With various plastic factories, including industrial 3D printing shops, I could get the tanks built that way, or at least the molds for the tanks. The big difference is that I would see about a waterproof access panel so if I needed to clean out the black or grey tank, I can pop the panel and go at it with a mop and wet/dry vac. The FW tank could be easily cleaned/sanitized as well.

For me, the hard part would be figuring out where to put the tanks, generators, appliances, and routing the LP gas, fuel, and electrical pipes/wires. That is why I'd rather buy from an existing company, as I know enough to be dangerous (such as if I did PEX plumbing, I'd be using Uponor PEX-A pipes and expansion fittings because of their vibration resistance, and with wiring, I'd be going 2 gauges larger than normal, and using marine type crimps.) However, I'm neither an electrician nor a plumber, so I'd rather pick what I'd like and pay for it, let someone who actually has a license figure stuff out.

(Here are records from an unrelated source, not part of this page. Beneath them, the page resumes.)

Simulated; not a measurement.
{"series": "Loss of an alkene from NHiPr in M(NHiPr)(NMe2)3, in the gas", "what_changes": "the central atom, M", "about": "These values are gathered from the members' own records, and the series may have further members that aren't given here. A pair of members is compared in the methods that have both. The methods disagree on it if two put it in opposite orders, each by more than any stated margin, and it's otherwise too close to tell if one is within that margin. Signs are counted likewise. A percentage is null where the mean size is within the margin. Agreement between methods doesn't show that they're right.", "quantities": [{"quantity": "the reaction's enthalpy at 298 K, in kJ/mol", "methods_and_checks": ["Single points, in Gaussian bases, on PBE0-D3(BJ) structures, with shared vibrational and spin–orbit terms. CCSD(T) is in a triple-zeta basis, with MP2's correction to quadruple zeta. A member may never have been made. The check that follows covers only the members that are marked as within it. On 16 measured enthalpies of reductive elimination (of H2, CH4, SiH4 or a halogen, mostly from groups 13 and 14), ωB97M-V is off by a mean of 11 kJ/mol (3.7%), and passes the marks that were set beforehand."], "members": [{"member": "Zr(NHiPr)(NMe2)3", "ωB97M-V": 69.5, "PBE0-D3(BJ)": 80.6, "r²SCAN-D4": 71.7, "ωB97M(2)": 72.7, "CCSD(T)": 70.0}, {"member": "Hf(NHiPr)(NMe2)3", "ωB97M-V": 69.3, "PBE0-D3(BJ)": 79.3, "r²SCAN-D4": 70.5, "ωB97M(2)": 73.2, "CCSD(T)": 68.8}, {"member": "Si(NHiPr)(NMe2)3", "ωB97M-V": 71.6, "PBE0-D3(BJ)": 80.6, "r²SCAN-D4": 71.7, "ωB97M(2)": 72.9, "CCSD(T)": 68.8}], "agreement": {"margin": 4.0, "all methods": {"on_each_member's_sign": {"agree": 3, "disagree": 0}, "on_each_pair's_order": {"agree": 0, "disagree": 0, "too_close_to_tell": 3}}, "PBE0-D3(BJ) against ωB97M-V": {"on_each_member's_sign": {"agree": 3, "disagree": 0}, "on_each_pair's_order": {"agree": 0, "disagree": 0, "too_close_to_tell": 3}, "mean_difference": 10.0, "mean_absolute_difference_as_percent_of_the_mean_size": 14.3, "mean_absolute_difference_in_changes_between_members_as_percent_of_their_mean_size": null}, "r²SCAN-D4 against ωB97M-V": {"on_each_member's_sign": {"agree": 3, "disagree": 0}, "on_each_pair's_order": {"agree": 0, "disagree": 0, "too_close_to_tell": 3}, "mean_difference": 1.17, "mean_absolute_difference_as_percent_of_the_mean_size": 1.7, "mean_absolute_difference_in_changes_between_members_as_percent_of_their_mean_size": null}, "ωB97M(2) against ωB97M-V": {"on_each_member's_sign": {"agree": 3, "disagree": 0}, "on_each_pair's_order": {"agree": 0, "disagree": 0, "too_close_to_tell": 3}, "mean_difference": 2.8, "mean_absolute_difference_as_percent_of_the_mean_size": 4.0, "mean_absolute_difference_in_changes_between_members_as_percent_of_their_mean_size": null}, "CCSD(T) against ωB97M-V": {"on_each_member's_sign": {"agree": 3, "disagree": 0}, "on_each_pair's_order": {"agree": 0, "disagree": 0, "too_close_to_tell": 3}, "mean_difference": -0.933, "mean_absolute_difference_as_percent_of_the_mean_size": 1.8, "mean_absolute_difference_in_changes_between_members_as_percent_of_their_mean_size": null}}}, {"quantity": "the saddle point's enthalpy over the separate reactants at 298 K, in kJ/mol", "methods_and_checks": ["Single points, in Gaussian bases, on PBE0-D3(BJ) structures, with shared vibrational and spin–orbit terms. CCSD(T) is in a triple-zeta basis, with MP2's correction to quadruple zeta. A member may never have been made. The check that follows covers only the members that are marked as within it. A check on 9 measured activation energies (of β-hydride elimination from alkyls of B, Al and Ga, and of the decay of SiH4, Si2H6 and GeH4) missed its marks, as only 5 gave a saddle in PBE0. With ωB97M-V added for such saddles, 9 of the same cases give one, and ωB97M-V is off by a mean of 10 kJ/mol (6.3%), and most on Si2H6, whose saddle lies under its products. Its changes between like molecules are 83% off, and too few are clear for a verdict."], "members": [{"member": "Zr(NHiPr)(NMe2)3", "ωB97M-V": 281.0, "PBE0-D3(BJ)": 271.5, "r²SCAN-D4": 266.5, "ωB97M(2)": 281.9, "CCSD(T)": 279.7}, {"member": "Hf(NHiPr)(NMe2)3", "ωB97M-V": 287.6, "PBE0-D3(BJ)": 277.4, "r²SCAN-D4": 274.8, "ωB97M(2)": 289.3, "CCSD(T)": 288.5}, {"member": "Si(NHiPr)(NMe2)3", "ωB97M-V": 292.0, "PBE0-D3(BJ)": 288.3, "r²SCAN-D4": 284.2, "ωB97M(2)": 293.7, "CCSD(T)": 292.6}], "agreement": {"margin": 4.0, "all methods": {"on_each_member's_sign": {"agree": 3, "disagree": 0}, "on_each_pair's_order": {"agree": 3, "disagree": 0}}, "PBE0-D3(BJ) against ωB97M-V": {"on_each_member's_sign": {"agree": 3, "disagree": 0}, "on_each_pair's_order": {"agree": 3, "disagree": 0}, "mean_difference": -7.8, "mean_absolute_difference_as_percent_of_the_mean_size": 2.7, "mean_absolute_difference_in_changes_between_members_as_percent_of_their_mean_size": 59.1}, "r²SCAN-D4 against ωB97M-V": {"on_each_member's_sign": {"agree": 3, "disagree": 0}, "on_each_pair's_order": {"agree": 3, "disagree": 0}, "mean_difference": -11.7, "mean_absolute_difference_as_percent_of_the_mean_size": 4.1, "mean_absolute_difference_in_changes_between_members_as_percent_of_their_mean_size": 60.9}, "ωB97M(2) against ωB97M-V": {"on_each_member's_sign": {"agree": 3, "disagree": 0}, "on_each_pair's_order": {"agree": 3, "disagree": 0}, "mean_difference": 1.43, "mean_absolute_difference_as_percent_of_the_mean_size": 0.5, "mean_absolute_difference_in_changes_between_members_as_percent_of_their_mean_size": 7.3}, "CCSD(T) against ωB97M-V": {"on_each_member's_sign": {"agree": 3, "disagree": 0}, "on_each_pair's_order": {"agree": 3, "disagree": 0}, "mean_difference": 0.0667, "mean_absolute_difference_as_percent_of_the_mean_size": 0.3, "mean_absolute_difference_in_changes_between_members_as_percent_of_their_mean_size": 20.0}}}]}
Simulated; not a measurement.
{"formula": "Ca2GaSi", "space_group": "P2_1/m", "property": "optical response and colour of a metal", "method": {"name": "r²SCAN", "program": "dft", "known_error": "In our tests on 21 metals, its reflectance near 633 nm missed the measured one by 4 percentage points in the median, but by 19 to 28 in copper, TiN and AuAl₂, and in an earlier test by 38 in VN."}, "notes": ["The spectrum is that of independent particles, without local fields or spin–orbit coupling. The free electrons' damping isn't calculated, but taken as 0.1 eV. The transitions between bands are smeared by 0.1 eV, and their lifetimes, which would smooth peaks and dips, are left out.", "A reflectance is a flat surface's at normal incidence, and the colour is that of its mirror reflection in daylight. They and ε are means over polarisations. The film is free-standing and has that mean ε, and the sunlight is AM1.5G. The sphere is far smaller than the wavelength, and a value for a range is a mean over photon energy. The dip is the lowest clear local minimum from 390 to 750 nm, and its place is only rough.", "The lowest plasmon is taken as the first energy at which ε₁ rises through zero with an ε₂ under 2, or under 5 if that zero is sharp. The strongest peak of energy loss can lie far higher. Over 8 eV ε₁ often grazes zero, so the plasmon can be many eV wide, and another zero could have counted. Its energy hasn't been tested against measurement."], "caution": "The crystal's structure or ground state is in some doubt; see the notes after the results.", "structure": {"cell": {"a": 5.931, "b": 4.076, "c": 8.663, "beta": 107.2}, "sites": [["Ca", "2e", 0.2065, 0.25, 0.4276], ["Ca", "2e", 0.7144, 0.25, 0.9317], ["Ga", "2e", 0.6447, 0.25, 0.2836], ["Si", "2e", 0.1534, 0.25, 0.7834]], "relaxed_in": "r²SCAN", "starting_structure": "a calculated one from the Alexandria database"}, "values": {"unscreened_plasma_energy_of_free_electrons_eV": 2.6, "least_unscreened_plasma_energy_over_polarisations_eV": 1.72, "polarisation_of_plasmon_and_onset": "in the direction in which the crystal conducts best", "lowest_plasmon_eV": 13.03, "interband_onset_eV": null, "reflectance_percent": {"450 nm": 41, "550 nm": 46, "633 nm": 44, "650 nm": 44}, "permittivity_at_633_nm": {"ε1": 7.6, "ε2": 17}, "dip_in_reflectance": {"wavelength_nm": 490, "reflectance_percent": 38}, "interband_ε2": {"0.5 eV": 3.5, "0.75 eV": 4.0, "1 eV": 7.5, "1.25 eV": 9.0, "1.5 eV": 12, "2 eV": 17, "3 eV": 13, "5 eV": 6.6}, "colour_CIELAB": {"L*": 72, "a*": 0, "b*": 4, "C*": 4}, "sunlight_absorbed_by_an_opaque_piece_percent": 58, "daylight_through_a_10_nm_film_percent": 30, "width_of_hyperbolic_range_eV": 0.11, "absorption_of_a_small_sphere_in_water_um2_per_um3": {"400 to 700 nm": 14, "700 to 1350 nm": 5.3}, "mean_interband_ε2_from_800_to_2500_nm": 7.3}, "ground_state": {"method": "r²SCAN", "program": "dft", "energy_above_hull_meV_per_atom": 11, "magnetic_order": "none"}, "notes_on_the_results": {"notes": ["The free electrons' plasma energy is 2.60 eV (3.2 at 36° from c, 2.6 along b and 1.7 at 19° from a). The plasmon is given for light polarised in the direction in which the crystal conducts best. That polarisation's ε₁ first rises through zero at 0.85 eV, but with an ε₂ of 8.8 that is too damped to count as a plasmon. The lowest zero that is sharp, or has little loss, is the plasmon at 13.03 eV.", "Up to 8 eV, the mean ε₂ of the transitions between bands has local peaks of 17 at 1.9 eV and 13 at 2.9 eV. For light polarised in the direction in which the crystal conducts best, the ε₂ of the transitions between bands is already over 1 at 0.3 eV, the lowest energy that is looked at, so no onset is given. A clear window, in which it stays under 1 just above the plasmon, is looked for only where the plasmon lies under 5 eV.", "At 633 nm, by axis, ε is 4.7 + 8.0i at 37° from c, 5.5 + 30i along b and 12 + 13i at 19° from a. Depending on the polarisation, the reflectance runs from 32 to 57%, a contrast of 25 points.", "The absorption of a small sphere of it in water has no strong, clear peak between 0.5 and 5 eV, but rises to 67 μm² per μm³ by 5 eV. The sphere's plasmon needs ε₁ near −3.5 and a small ε₂.", "From 0.59 eV to 0.70 eV the crystal is hyperbolic: ε₁ is negative for one polarisation and positive for another, and in both larger in size than ε₂. The loss matters least at 0.65 eV, where ε is −12 + 7.9i at 40° from c and 8.1 + 5.4i at 22° from a. Its lower end is set by the positive ε₁, and just beyond it ε is 6.0 + 6.3i at 22° from a. Its upper end is set by the negative ε₁, and just beyond it ε is −7.4 + 7.6i at 40° from c.", "The remaining notes are on the crystal's structure and ground state.", "The crystal lies 11 meV per atom above another structure of this formula, one from the Materials Project in space group Amm2."]}, "run_times": {"this_property": ["r²SCAN single point with independent-particle optics (8 atoms, 288 k-points, 144-point k-mesh for the optics, 114 bands, k·p interpolation between the k-points): 85 s on 4 vCPUs (AMD EPYC)."]}}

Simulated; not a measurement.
{"formula": "Sr2LaNbN4", "space_group": "Pmn2_1", "property": "lattice thermal conductivity", "of": {"temperature_K": 600}, "method": {"name": "the phonons' Boltzmann equation with three-phonon, four-phonon and isotope scattering, and wave-like tunnelling between branches, on forces from r²SCAN", "program": "The DFT code, phono3py 4.13 and FourPhonon 1.3, with our own scripts for the force constants", "known_error": "In our test of r²SCAN near 300 K on 7 crystals with such strongly damped phonons, it was typically a factor of 1.4 from the measured value, and mostly too low."}, "notes": ["The crystal is taken as perfectly ordered, and any mixing of its elements on one kind of site, as in a solid solution, would usually lower the conductivity, and greatly if their masses differ widely.", "The conductivity is a mean over directions, for the perfect lattice as it is at 0 K, whether or not that survives to this temperature.", "The force constants were fitted to the forces in 86 randomly displaced supercells, with Born charges found by perturbation theory with r²SCAN.", "The strongest bonds set the cubic forces' share, which says little of a loosely held atom.", "The carriers' medians are weighted by the heat that each mode carries, and that of the free path needn't be the product of the other two. These medians follow whichever modes still carry the heat, so more scattering can raise them.", "Branches are counted from the lowest at each wavevector.", "The phonons' mesh has 441 wavevectors, and a listed mode's share of the heat is that of all its equivalent wavevectors together. The modes nearest Γ also stand for the longer waves that the mesh misses, so their shares, and those of the lowest frequencies, depend on the mesh.", "Tunnelling between branches is in the conductivity, and is left out of the shares of the heat and of the medians.", "Wavevectors q are in the reciprocal axes of the conventional cell.", "The remaining notes are on the crystal's structure and ground state.", "The gap in r²SCAN is typically 20 to 30% too narrow, by our tests."], "caution": "Some of these results are doubtful; see the notes after them.", "values": {"conductivity_W_per_m_K": 3.5, "conductivity_by_axis_W_per_m_K": {"a": 3.6, "b": 2.5, "c": 4.5}, "isotopically_pure_conductivity_W_per_m_K": 3.5, "conductivity_in_100_nm_grains_W_per_m_K": 2.7, "conductivity_by_axis_within_one_100_nm_grain_W_per_m_K": {"a": 2.7, "b": 1.8, "c": 3.5}, "frequency_below_which_heat_is_carried_in_100_nm_grains_cm-1": {"50%": 56, "90%": 150}, "percent_of_heat_by_the_lowest_three_branches_in_100_nm_grains": 59, "lattice_thermal_diffusivity_mm2_per_s": 1.8, "isochoric_heat_capacity_MJ_per_m3_K": 2.0, "heat_carriers": {"median_free_path_nm": 26, "median_speed_km_per_s": 2.6, "median_lifetime_ps": 8.7, "percent_of_heat_capacity_that_carries_half_the_heat": 1.2}, "frequency_below_which_heat_is_carried_cm-1": {"50%": 47, "90%": 134}, "percent_of_heat_by_frequency_cm-1": {"0 to 25": 18, "25 to 50": 37, "50 to 75": 19, "75 to 100": 8, "100 to 125": 7, "125 to 150": 4, "150 to 175": 2, "175 to 200": 0, "200 to 225": 1, "over 225": 5}, "percent_of_heat_by_branch": {"1": 20, "2": 30, "3": 18, "4": 6, "5": 3, "6": 2, "7 to 48": 21}, "modes_that_carry_the_most_heat": [{"branch": 2, "at": "q = (0, 1/7, 0)", "equivalent_wavevectors": 2, "frequency_cm-1": 20, "speed_km_per_s": 3.0, "lifetime_ps": 91, "percent_of_heat": 3.1}, {"branch": 2, "at": "q = (1/7, 1/7, 0)", "equivalent_wavevectors": 4, "frequency_cm-1": 27, "speed_km_per_s": 2.9, "lifetime_ps": 51, "percent_of_heat": 2.8}, {"branch": 2, "at": "q = (1/7, 0, 0)", "equivalent_wavevectors": 2, "frequency_cm-1": 19, "speed_km_per_s": 3.1, "lifetime_ps": 74, "percent_of_heat": 2.4}, {"branch": 2, "at": "q = (0, 0, 1/9)", "equivalent_wavevectors": 2, "frequency_cm-1": 19, "speed_km_per_s": 2.9, "lifetime_ps": 67, "percent_of_heat": 2.1}, {"branch": 3, "at": "q = (0, 1/7, 1/9)", "equivalent_wavevectors": 4, "frequency_cm-1": 49, "speed_km_per_s": 5.1, "lifetime_ps": 12, "percent_of_heat": 1.9}, {"branch": 2, "at": "q = (1/7, 1/7, 1/9)", "equivalent_wavevectors": 8, "frequency_cm-1": 28, "speed_km_per_s": 2.6, "lifetime_ps": 24, "percent_of_heat": 1.9}, {"branch": 3, "at": "q = (1/7, 1/7, 1/9)", "equivalent_wavevectors": 8, "frequency_cm-1": 55, "speed_km_per_s": 4.4, "lifetime_ps": 8.5, "percent_of_heat": 1.9}, {"branch": 2, "at": "q = (1/7, 0, 1/9)", "equivalent_wavevectors": 4, "frequency_cm-1": 21, "speed_km_per_s": 2.9, "lifetime_ps": 34, "percent_of_heat": 1.8}], "heat_capacity_weighted_anharmonic_linewidth_percent_of_frequency": 4.1, "cubic_forces_at_classical_thermal_displacements_percent_of_harmonic": 20, "four_phonon_percent_of_heat_carrying_phonons_scattering": 7, "tunnelling_percent_of_conductivity": 10}, "structure": {"cell": {"a": 7.767, "b": 7.113, "c": 5.64}, "sites": [["Sr", "4b", 0.2448, 0.1664, 0], ["La", "2a", 0, 0.3614, 0.494], ["Nb", "2a", 0, 0.6736, 0.9693], ["N", "2a", 0, 0.4047, 0.0546], ["N", "2a", 0, 0.6668, 0.6284], ["N", "4b", 0.2191, 0.8053, 0.0438]], "relaxed_in": "r²SCAN", "starting_structure": "a calculated one from the Alexandria database"}, "ground_state": {"method": "r²SCAN", "program": "dft", "energy_above_hull_meV_per_atom": 21, "magnetic_order": "none"}, "notes_on_the_results": {"notes": ["The conductivity would be 8% higher without four-phonon scattering, and 4% lower in the relaxation-time approximation.", "Our own correction for the longest sound waves, which phono3py's mesh samples poorly, gives 11% of the conductivity.", "The grains' walls are taken to scatter every phonon. The conductivity in grains includes 0.36 W/(m K) of tunnelling, which was calculated again with the walls' scattering added to the modes' widths. The values by axis within one grain include tunnelling.", "Tunnelling isn't calculated again for the mean values without four-phonon scattering and with one isotope of each element, but is held at 0.36 W/(m K).", "By the fitted force constants, the lowest optical mode at Γ is 56 cm⁻¹, moving the atoms mostly along a, with 39% of its kinetic energy on La, 35% on Sr, 13% on N and 13% on Nb; and the lowest mode of the waves that double the cell, at q = (0, 1/2, 0), is 15 cm⁻¹, moving the atoms mostly along a, with 38% of its kinetic energy on Sr, 30% on La, 19% on Nb and 12% on N. Under 40 cm⁻¹ the fit can be off by tens of cm⁻¹, and can hide a weak instability. A mode can be low because its atoms are heavy, so these shares needn't show which atom is held most loosely.", "At 600 K its phonons are strongly damped. Heat then also shifts their frequencies, which is left out, and can change the value by a third or more.", "In its harmonic spectrum, by frozen waves, a mode at Γ or on the zone's boundary is too soft, beside the calculation's noise, to be sure of its frequency or that it's real."]}, "run_times": {"this_property": ["Drawing of randomly displaced supercells: 2 s on 4 vCPUs (AMD EPYC).", "r²SCAN single point, 76 runs: from 7 s (64 atoms, 4 k-points) to 23 s (80 atoms, 2×2×2 k-mesh) on 16 vCPUs, summing to 15 min.", "r²SCAN single point, 14 runs: from 12 s to 24 s (both of those: 48 atoms, 4 k-points) on 4 vCPUs (AMD EPYC), summing to 3.8 min.", "r²SCAN DFPT permittivity and Born charges with their ground state (16 atoms, 48 k-points, further k-points of its own for the field's response): 32 s on 16 vCPUs (AMD EPYC).", "phono3py and FourPhonon, phonon Boltzmann transport with three-phonon scattering and randomly sampled four-phonon processes, after a fit of force constants to given forces (16 atoms, 441 three-phonon q-points): 3.7 min on 16 vCPUs (AMD EPYC).", "Together these used 5.4 vCPU-hours."]}}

That would be a good sized 3D printer! We saw the machine at Roadtrek that they make tanks with, and it appeared to be a vacuum former. That would indicate a two piece and welded tank, but can't be sure as they wouldn't let us close to it. Don't underestimate the stainless tanks. They can be quite light, easy to weld on mounts, and can be almost any shape. You just make a sample out of cardboard taped together, and then have pieces sheared to size at a sheet metal shop. We have a local steel supplier that does that very inexpensively. The best way that I have seen to clean tanks is the same way that you do sewer lines, with a high pressure "jetter". They hook up to a pressure washer and spray out, and a bit back, to pull themselves along against you holding the hose. The good is that you would only need a 1" pipe plug in one end of the tank to use it, and it would get the tank very clean with little work or mess. We sold the pumps and jetters at one of my past jobs, and they really do work well. You can rent the setup very reasonably also.